Instructions for the task: Set out exactly, line by line, the stretch of data below that begins at the line containing "atom 0.892 % |" and ends at the line containing "atom -0.282 % |", with both ends kept.

☆ ☆ ☆

Calculated properties

| Crystal | Space group | Case | Functional | Result |
|---|---|---|---|---|
| Al3Ga4As7 | No. 1 | Se_As defect (site 6 of 7), substitution level 1/14 | DFT-LDA | lattice constant a 4.016 Å; lattice constant b 6.910 Å; lattice constant c 11.94 Å; mean distance from the doped site to its 4 nearest neighbours 2.535 Å; change in volume per atom 0.892 % |
| ScNbSe4 | P2/m | - | PBE+D3(BJ) | lattice constant a 5.888 Å; lattice constant b 3.571 Å; lattice constant c 6.320 Å; density 5.671 g/cm³; mean distance to the nearest neighbour 2.592 Å; β of the conventional cell 90.49 ° |
| ZnMg2CdO4 | No. 38 | Al_Zn defect, substitution level 1/4 | DFT (PBEsol) | lattice constant a 3.315 Å; lattice constant b 7.915 Å; lattice constant c 8.197 Å; mean distance from the doped site to its 4 nearest neighbours 1.818 Å; change in volume per atom -0.282 % |
| GaTaP | No. 189 | - | DFT (PBEsol) | lattice constant a 6.915 Å; lattice constant c 3.345 Å |
| Hf2S2SeTe | No. 156 | Sc_Hf defect (3-fold site), 25% Sc substitution | r2SCAN+D3(BJ) | lattice constant a 3.708 Å; lattice constant c 12.60 Å; mean distance from the doped site to its 3 nearest neighbours 2.463 Å; change in volume per atom -0.314 % |
| Si2GeSn | No. 156 | S_Ge defect, substitution level 1/9 | DFT (PBEsol) | lattice constant a 3.968 Å; lattice constant c 6.896 Å; mean distance from the doped site to its 4 nearest neighbours 2.619 Å; change in volume per atom -1.583 % |
| ZrCoP2 | No. 129 | - | DFT (PBE) | lattice constant a 3.596 Å; lattice constant c 8.913 Å |
| WAl4 | I4/m | Mo substituting for W, 1 in 5 | DFT (PBE) | lattice constant a 6.568 Å; lattice constant c 3.573 Å; mean distance from the doped site to its 12 nearest neighbours 2.789 Å; change in volume per atom -0.033 % |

First-principles data

crystal  symmetry  method  remark  top zone-centre optical mode [1/cm]
Ag5Pb  R32  SevenNet-0 (machine-learned potential)  without LO-TO splitting  135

At the r2SCAN level, CsKMg2F6 in Fm-3m shows a magnetic moment per atom of 0.0 Bohr magnetons per atom.
According to r2SCAN, LuCuGa3 in I-4m2 has a magnetic moment per atom of 0.0 Bohr magnetons per atom.
At the r2SCAN level, CeNi2Ge2 in I4/mmm shows a magnetic moment per atom of 0.0 Bohr magnetons per atom.
At the r2SCAN+rVV10 level, CaSn2N2 in P-3m1 shows a magnetic moment per atom of 0.0 Bohr magnetons per atom.
According to r2SCAN+rVV10, orthorhombic LaBO3 in Pnma, #62 has a magnetic moment per atom of 0.0 Bohr magnetons per atom.
According to r2SCAN+rVV10, orthorhombic SnK4Se4 in Pnma, #62 has a magnetic moment per atom of 0.0 Bohr magnetons per atom.
According to r2SCAN, cubic BeNa2F4 in Fd-3m, #227 has a magnetic moment per atom of 0.0 Bohr magnetons per atom.
According to r2SCAN, tetragonal Sm2SrS2F4 in P-4m2, #115 (remark: 4f moments left out) has a magnetic moment per atom of 0.0 Bohr magnetons per atom.
According to r2SCAN+rVV10, trigonal Te5O12F6 in P-3, #147 has a magnetic moment per atom of 0.0 Bohr magnetons per atom.
At the r2SCAN+rVV10 level, paralaurionite (PbOHCl) shows a magnetic moment per atom of 0.0 Bohr magnetons per atom.
At the r2SCAN level, hexagonal CuAcSi in P-6m2, #187 shows a magnetic moment per atom of 0.0 Bohr magnetons per atom.
According to r2SCAN+rVV10, hexagonal AlAuBa in P6_3/mmc, #194 (remark: the magnetic order is undecided) has a magnetic moment per atom of 0.0 Bohr magnetons per atom.
According to r2SCAN, monoclinic Os2W in C2/m, #12 has a magnetic moment per atom of 0.0 Bohr magnetons per atom.
At the r2SCAN level, SrPtSb-type PtBaAs shows a magnetic moment per atom of 0.0 Bohr magnetons per atom.
According to r2SCAN, tetragonal Ni2HfSi3 in I4/mmm, #139 has a magnetic moment per atom of 0.0 Bohr magnetons per atom.
At the r2SCAN level, monoclinic Cu12La7Sr5O36 in C2, #5 shows a magnetic moment per atom of 0.0 Bohr magnetons per atom.
At the r2SCAN level, UCu2Si2 in I4/mmm shows a magnetic moment per atom of 0.0 Bohr magnetons per atom. In the lab, it shows a net moment of 0.35 μB/atom (at 2 K, by magnetisation measurements, on a single crystal).
At the optB86b-vdW level, KLiO in P4/nmm shows a magnetic moment per atom of 0.0 Bohr magnetons per atom.
At the r2SCAN level, C11b Pd2Hf shows a magnetic moment per atom of 0.0 Bohr magnetons per atom.
At the r2SCAN+rVV10 level, hexagonal CdZr2C in P6_3/mmc, #194 shows a magnetic moment per atom of 0.0 Bohr magnetons per atom.
At the r2SCAN level, monoclinic GaInLi2S4 in P2_1, #4 shows a magnetic moment per atom of 0.0 Bohr magnetons per atom.
According to r2SCAN, tetragonal ZrLaN2 in P4/nmm, #129 has a magnetic moment per atom of 0.0 Bohr magnetons per atom.
According to r2SCAN+rVV10, tetragonal AlThCN in P4/nmm, #129 has a magnetic moment per atom of 0.0 Bohr magnetons per atom.
At the r2SCAN+rVV10 level, Na2HfCl6 in P21/c shows a magnetic moment per atom of 0.0 Bohr magnetons per atom.
At the r2SCAN+rVV10 level, LaRh2Si2 in I4/mmm shows a magnetic moment per atom of 0.0 Bohr magnetons per atom.
According to r2SCAN, Rh5Ga4Ge in R-3m has a magnetic moment per atom of 0.0 Bohr magnetons per atom.
According to r2SCAN, rocksalt NaF has a magnetic moment per atom of 0.0 Bohr magnetons per atom.
According to r2SCAN+rVV10, LiTlCl4 in P21/c has a magnetic moment per atom of 0.0 Bohr magnetons per atom.
According to r2SCAN, tetragonal Al6LaBa in P4/nmm, #129 (remark: the magnetic order is undecided) has a magnetic moment per atom of 0.0 Bohr magnetons per atom.
At the r2SCAN+U level, hexagonal FeYO3 in P6_3/mmc, #194 shows a magnetic moment per atom of 0.0 Bohr magnetons per atom.
At the r2SCAN level, monoclinic GdLa3O6 in Pm, #6 shows a magnetic moment per atom of 0.0 Bohr magnetons per atom.
According to r2SCAN, monoclinic ZrCu2GeS4 in Cm, #8 has a magnetic moment per atom of 0.0 Bohr magnetons per atom.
Simulation summary

## AlCoCu (space group Imma)
PBEsol results
volume: 12.2 Å³ per atom

## tungsten diselenide, two-dimensional structure
PBE results
lowest optical phonon at the zone centre (negative if imaginary): 148.7 cm⁻¹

{"formula": "AgInAsCl", "sg": "P3m1", "case": "+2% biaxial strain in the (0001) plane", "xc": "PBEsol", "average volume per atom [Å³ per atom]": 27.9}
{"formula": "CrMnP", "sg": "P4/nmm", "xc": "PET-OMat-S (machine-learned potential)", "bulk elastic modulus [GPa]": 141}
{"formula": "GaB₂N₂P", "sg": "P3m1", "xc": "GLLB-SC", "electron band mass [m₀]": 0.34}
{"formula": "SrCaTi₂O₆", "sg": "I-42m", "case": "+1.6% equibiaxial strain in (001)", "xc": "rigid-ion Morse (force field)", "average volume per atom [Å³ per atom]": 11.9}
{"formula": "Cs₂TlBiBr₆", "sg": "Fm-3m", "case": "-1.6% equibiaxial strain in (001)", "xc": "PBE", "m_h* (harmonic average over directions) [m₀]": 0.164, "elastic strain energy [meV/atom]": 2.833, "average in-plane stress (tensile positive) [GPa]": -0.638}
{"formula": "MoMn", "sg": "Cmmm", "case": "+0.5% uniaxial strain along [100]", "xc": "PBEsol", "longest Mn–X distance (X = first-shell neighbor) [Å]": 3.085, "⟨ε_⊥⟩ [%]": -0.186}
{"formula": "Pd₃Bi₂AlI₂", "sg": "I-4m2", "case": "1.5 GPa", "xc": "PBE+D3(BJ)", "electronic DOS in a window of about ±0.2 eV centered on the Fermi energy [states/eV per atom]": 0.367}
{"formula": "SnMoSe₄", "sg": "P-6m2", "case": "biaxially strained by +2.25% in the (0001) plane, cell otherwise fixed", "xc": "r2SCAN", "electronic DOS in a window of about ±0.2 eV centered on the Fermi energy [states/eV per atom]": 0.203}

☆ ☆ ☆

Answer:
| Al3Ga4As7 | No. 1 | Se_As defect (site 6 of 7), substitution level 1/14 | DFT-LDA | lattice constant a 4.016 Å; lattice constant b 6.910 Å; lattice constant c 11.94 Å; mean distance from the doped site to its 4 nearest neighbours 2.535 Å; change in volume per atom 0.892 % |
| ScNbSe4 | P2/m | - | PBE+D3(BJ) | lattice constant a 5.888 Å; lattice constant b 3.571 Å; lattice constant c 6.320 Å; density 5.671 g/cm³; mean distance to the nearest neighbour 2.592 Å; β of the conventional cell 90.49 ° |
| ZnMg2CdO4 | No. 38 | Al_Zn defect, substitution level 1/4 | DFT (PBEsol) | lattice constant a 3.315 Å; lattice constant b 7.915 Å; lattice constant c 8.197 Å; mean distance from the doped site to its 4 nearest neighbours 1.818 Å; change in volume per atom -0.282 % |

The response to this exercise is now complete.